I suspect there may be conditions which make the Mecca thing more dangerous, including that the crowds are moving, and they are in an excited state.


I assume you would hold similar prejudices against those groups of humans who crush each other to death in football stadium stampedes etc?

The stoning the devil thing is a recipe for disaster, as far as I can see (having seen a documentary on it) since it encourages people to become deeply involved in intense rage in a crowd situation.



I assume its not being banned is part of the irrationality of religious thought, or perhaps, they view it as we view cars.....highly dangerous and likely to result in the death of a percentage of participants, but worth it?
0 Replies
 
Harris Zellig
 
  1  
Reply Thu 12 Jan, 2006 03:58 pm
I have contempt for the behavior of its contemporary adherents, not the religion per se(or not any more or less than any other religion I suppose).

If you disagree with my observation, why not
articulate an opposing view?
0 Replies
 
Setanta
 
  1  
Reply Thu 12 Jan, 2006 04:01 pm
dlowan wrote:
Thing is, we human beings do all kinds of dumb things because they mean a lot to us, and stick to and promote them despite their being dangerous.


Such as soccer hooligans in England--oh wait, Zelpolator has already told us that the English waiting quietly on line represent a superior culture. This must be revealed truth.

Where do we go to worship this joker, and get copies of his scripture?
0 Replies
 
au1929
 
  1  
Reply Thu 12 Jan, 2006 04:02 pm
Just one more example of the "Good" that religion imposes upon people.
0 Replies
 
Harris Zellig
 
  1  
Reply Thu 12 Jan, 2006 04:12 pm
au1929 has provided a good closing statement for this thread as far as I am concerned. Thanks.

Let the other clowns talk among themselves.
I have better things to do. No intelligent discourse here.

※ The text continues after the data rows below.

Relaxed surfaces of N3Sc8B8Br (P3m1)

Miller indices refer to the conventional cell with roughly a = 3.2 Å, c = 25.8 Å. A slab's termination, or an adsorbate's site, needn't be the most stable one. Unless it was free, the lattice is the bulk crystal's, which may come from another functional.

A (0001) slab (16 B, 2 Br, 6 N and 16 Sc atoms), relaxed in r2SCAN with the first 26 atoms held:
40
Lattice="3.1842 0 0 0 5.5151 0 0 0 40.8208" pbc="T T F"
Sc 0 0 12.997
Sc 1.592 2.758 12.997
B 1.592 0.919 14.704
B 0 1.838 14.74
B 0 3.677 14.704
B 1.592 4.596 14.74
Sc 0 0 16.561
Sc 1.592 2.758 16.561
N 1.592 0.919 17.799
N 0 3.677 17.799
Sc 0 1.838 19.128
Sc 1.592 4.596 19.128
N 0 0 20.409
N 1.592 2.758 20.409
Sc 1.592 0.919 21.691
Sc 0 3.677 21.691
N 0 1.838 23.02
N 1.592 4.596 23.02
Sc 0 0 24.259
Sc 1.592 2.758 24.259
B 1.592 0.919 26.079
B 0 1.838 26.115
B 0 3.677 26.079
B 1.592 4.596 26.115
Sc 0 0 27.824
Sc 1.592 2.758 27.824
Br 1.592 4.519 7.525
Sc 0 5.509 9.534
Sc 1.592 2.766 9.565
B 1.592 0.918 11.201
B 0 1.837 11.2
B 0 3.682 11.198
B 1.592 4.603 11.214
B 1.592 0.925 29.626
B 0 1.846 29.602
B 0 3.675 29.624
B 1.592 4.594 29.614
Sc 0 0.008 31.254
Sc 1.592 2.752 31.288
Br 0 1.761 33.295

A (10-10) slab (32 B, 4 Br, 12 N and 32 Sc atoms), relaxed in r2SCAN with the first 46 atoms held:
80
Lattice="3.1842 0 0 0 25.9208 0 0 0 29.607" pbc="T T F"
Sc 1.592 1.281 12.046
B 1.592 5.669 12.046
B 1.592 9.219 12.046
B 1.592 16.707 12.046
B 1.592 20.215 12.046
N 1.592 23.31 12.046
N 0 0 12.965
Sc 0 3.849 12.965
Sc 0 7.414 12.965
Sc 0 10.834 12.965
Sc 0 15.088 12.965
Sc 0 18.508 12.965
Sc 0 22.072 12.965
N 1.592 2.61 13.884
B 1.592 5.705 13.884
B 1.592 9.188 13.884
Br 1.592 12.961 13.884
B 1.592 16.727 13.884
B 1.592 20.251 13.884
Sc 1.592 24.639 13.884
Sc 0 1.281 14.804
B 0 5.669 14.804
B 0 9.219 14.804
B 0 16.707 14.804
B 0 20.215 14.804
N 0 23.31 14.804
N 1.592 0 15.723
Sc 1.592 3.849 15.723
Sc 1.592 7.414 15.723
Sc 1.592 10.834 15.723
Sc 1.592 15.088 15.723
Sc 1.592 18.508 15.723
Sc 1.592 22.072 15.723
N 0 2.61 16.642
B 0 5.705 16.642
B 0 9.188 16.642
Br 0 12.961 16.642
B 0 16.727 16.642
B 0 20.251 16.642
Sc 0 24.639 16.642
Sc 1.592 1.281 17.561
B 1.592 5.669 17.561
B 1.592 9.219 17.561
B 1.592 16.707 17.561
B 1.592 20.215 17.561
N 1.592 23.31 17.561
Sc 0 3.858 7.644
N 1.592 2.616 8.409
B 1.592 5.538 8.564
B 0 5.656 9.308
Sc 0 1.267 9.379
N 1.592 0.016 10.239
Sc 1.592 7.468 10.217
Sc 1.592 3.845 10.302
N 0 2.567 11.118
B 0 5.735 11.162
Sc 0 24.617 11.183
B 0 9.072 11.31
B 0 16.737 11.509
B 0 20.218 11.523
Sc 0 10.864 18.439
Sc 0 22.021 18.425
Sc 0 7.307 18.527
Sc 0 15.054 18.527
Sc 0 18.478 18.474
N 0 25.876 18.474
Sc 1.592 24.605 19.303
B 1.592 9.252 19.393
B 1.592 16.719 19.421
B 1.592 20.279 19.366
Br 1.592 12.943 19.627
B 0 9.412 20.217
B 0 20.17 20.236
B 0 16.673 20.303
N 0 23.261 20.316
Sc 1.592 22.052 21.03
Sc 1.592 18.538 21.115
Sc 1.592 10.65 21.335
Sc 1.592 15.137 21.332
Br 0 13.059 22.719

Relaxed structures from a DFT study of Ru on Be's site in BeO (P63mc)

They can include metastable forms and reference structures, such as a clean host or a free molecule. Learned potentials proposed many of the starting structures, and made any amorphous part.

A periodic cell (Be51O52Ru, atomic moments summing to 1.8 μB), relaxed in r2SCAN:
104
Lattice="6.7271 6.991 0 -2.6908 9.3213 0 4.0363 2.3303 8.741" pbc="T T T"
Be 1.386 3.965 0.011
Be 5.306 6.141 0.013
Be -1.296 8.47 0.007
Be 3.944 8.538 0.007
Be 0.097 10.849 0.013
Be 2.73 10.881 0.006
Be 5.355 10.973 0.009
Be 1.328 13.168 0.007
Be 4.01 13.237 0.005
O 1.355 3.889 1.658
O 4.031 3.873 1.666
O 0.001 6.208 1.652
O 2.698 6.219 1.66
O 5.367 6.206 1.659
O -1.345 8.535 1.65
O 1.337 8.546 1.652
O 4.026 8.549 1.651
O 0.01 10.872 1.659
O 2.702 10.881 1.661
O 5.381 10.887 1.652
O 4.025 13.212 1.661
O 6.725 8.545 1.773
Be 2.691 3.102 2.197
Be 1.347 5.444 2.186
Be 4.028 5.428 2.199
Be 0.001 7.762 2.188
Be 2.684 7.771 2.188
Be 5.366 7.764 2.197
Be -1.337 10.088 2.197
Be 1.353 10.094 2.187
Be 4.044 10.1 2.187
Be 6.727 10.112 2.198
Be 2.687 12.43 2.198
Be 5.38 12.436 2.188
Be 4.032 14.764 2.185
O 1.344 5.442 3.828
O 0 7.765 3.834
O 2.688 7.772 3.832
O 5.372 7.764 3.845
O 8.078 7.759 3.844
O 1.348 10.093 3.828
O 4.04 10.096 3.833
O 6.724 10.109 3.845
O 5.382 12.43 3.832
O 4.038 14.761 3.827
O 2.697 3.11 3.864
O 4.034 5.423 3.865
O 2.681 12.432 3.864
Be 1.333 3.895 4.366
Be 4.034 3.881 4.395
Be 2.679 6.224 4.362
Be 5.392 6.218 4.365
Be 1.341 8.544 4.369
Be 4.034 8.542 4.373
Be 6.728 8.547 4.365
Be 0 10.859 4.365
Be 2.691 10.859 4.362
Be 5.377 10.879 4.373
Be 4.047 13.213 4.361
Be 6.728 13.207 4.369
Be 5.383 15.53 4.372
O 2.671 6.239 5.994
O 5.409 6.23 5.998
O 4.038 8.535 6.021
O 9.407 8.516 5.997
O 1.335 8.551 6.015
O 6.734 8.554 6.017
O 2.691 10.843 5.994
O 5.368 10.879 6.02

Al 4.327 3.847 16.566
O 2.539 8.111 16.706
O 9.751 5.708 16.802
O 0.731 6.239 16.782
Al 0.97 9.036 16.819
O 10.205 1.333 16.88
Al 9.639 7.485 16.93
O 7.976 8.172 16.975
O 6.263 1.389 17.145
O 3.814 2.218 17.115
O 5.899 4.429 17.213
O 5.309 7.966 17.215
O 3.234 5.089 17.257
O 10.771 8.798 17.328
O 3.984 10.659 17.327
O -0.213 3.461 17.574
O 8.463 3.75 17.677
Al 7.251 0.277 18.009
O 1.489 1.315 17.978
Al 9.557 2.445 18.056
O 1.563 9.786 18.362
Al 9.054 5.288 18.578
O 8.477 1.167 18.785
Al 3.263 2.238 18.834
O 9.699 7.121 18.869
Al 5.062 7.585 18.942
Al 5.871 4.55 19.048
Al 10.26 9.23 19.005
Al 1.527 -0.092 19.097
O 5.911 10.698 19.105
O 2.098 3.595 19.193
Al 2.913 5.224 19.249
O 8.659 10.053 19.176
O -0.632 10.933 19.205
O 4.627 5.92 19.271
O 1.663 6.559 19.333
O 3.737 8.728 19.275
Al 4.097 10.557 19.274
O 3.4 0.518 19.448
Al 0.278 3.407 19.366
O 10.581 2.094 19.52
O 4.775 3.185 19.506
O 10.622 4.865 19.498
Al 1.94 8.359 19.545
Al 9.875 0.424 19.612
O 7.502 5.14 19.576
Al -0.203 6.586 19.717
Al 7.113 9.587 19.738
O 6.492 8 19.805
O 0.109 8.429 19.958
O 1.589 -0.352 21.019
O 6.701 1.984 21.221
O 0.548 3.568 21.226
O 3.034 5.043 21.168
O 3.976 10.528 21.203
O 9.31 0.529 21.326
O 3.388 2.203 21.412
Al 5.218 2.846 21.427
O 5.772 4.671 21.411
O 2.041 8.576 21.356
O 8.921 3.767 21.468
Al 7.573 5.044 21.517
O 10.806 6.294 21.472
O 7.236 9.666 21.502
Al 3.17 0.376 21.573
O 8.009 6.839 21.608
O 4.814 7.551 21.597
O 10.007 9.198 21.609
Al 0.468 9.517 21.638
Al 10.575 4.471 21.736
Al 8.32 2.035 21.775
Al 2.234 3.563 21.77
Al 6.616 7.984 21.766
Al 4.456 5.808 21.864
Al 3.663 8.912 21.917
Al 9.613 7.461 22.027
Al 8.74 10.394 22.047
H 0.01 1.202 22.697
H 6.229 -0.308 22.81
H 1.362 6.648 22.777

A reaction's end (Al71Ga56H5N74O79, charge +2), relaxed in r2SCAN:
285
Lattice="11.4785 0 0 -0.4415 11.47 0 -0.3357 -0.4538 23.5157" pbc="T T T"
N 3.484 0.898 0.019
N 5.569 3.187 0.031
N 8.717 2.41 0.15
N 2.515 4.008 0.113
N 10.945 4.799 0.146
N 7.837 5.503 0.063
N 0.793 10.1 0.06
N 0.349 1.691 0.201
N 4.704 6.301 0.198
N 6.913 8.607 0.183
N 6.529 0.174 0.317
N 1.728 7.089 0.277
N 10.037 7.851 0.318
N 3.94 9.341 0.256
N 9.11 10.936 0.32
Al 5.169 1.466 0.726
Ga 2.173 2.189 0.724
Ga 7.342 3.728 0.687
Ga 10.468 3.005 0.762
Ga 4.312 4.474 0.758
Ga 1.221 5.265 0.817
Ga 9.561 6.014 0.817
Ga 6.532 6.776 0.775
Al 3.479 7.584 0.844
Ga 0.349 8.361 0.85
Ga 2.556 10.633 0.761
Ga 10.949 11.346 0.806
Al 8.277 0.728 0.878
Ga 8.663 9.104 0.891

The news article stands, however, as testimony to just the sort of ignorance - displayed here by dlowan and setana- that Goethe was talking about.

***

"Lassen Sie die Dummköpfe Sie nicht stören."
0 Replies
 
Setanta
 
  1  
Reply Thu 12 Jan, 2006 04:14 pm
Don't let the door hit ya in the ass . . . and by the way, genius, you misspelled my screen name . . .
0 Replies
 
au1929
 
  1  
Reply Thu 12 Jan, 2006 04:25 pm
Another disgruntled visitor bites the dust.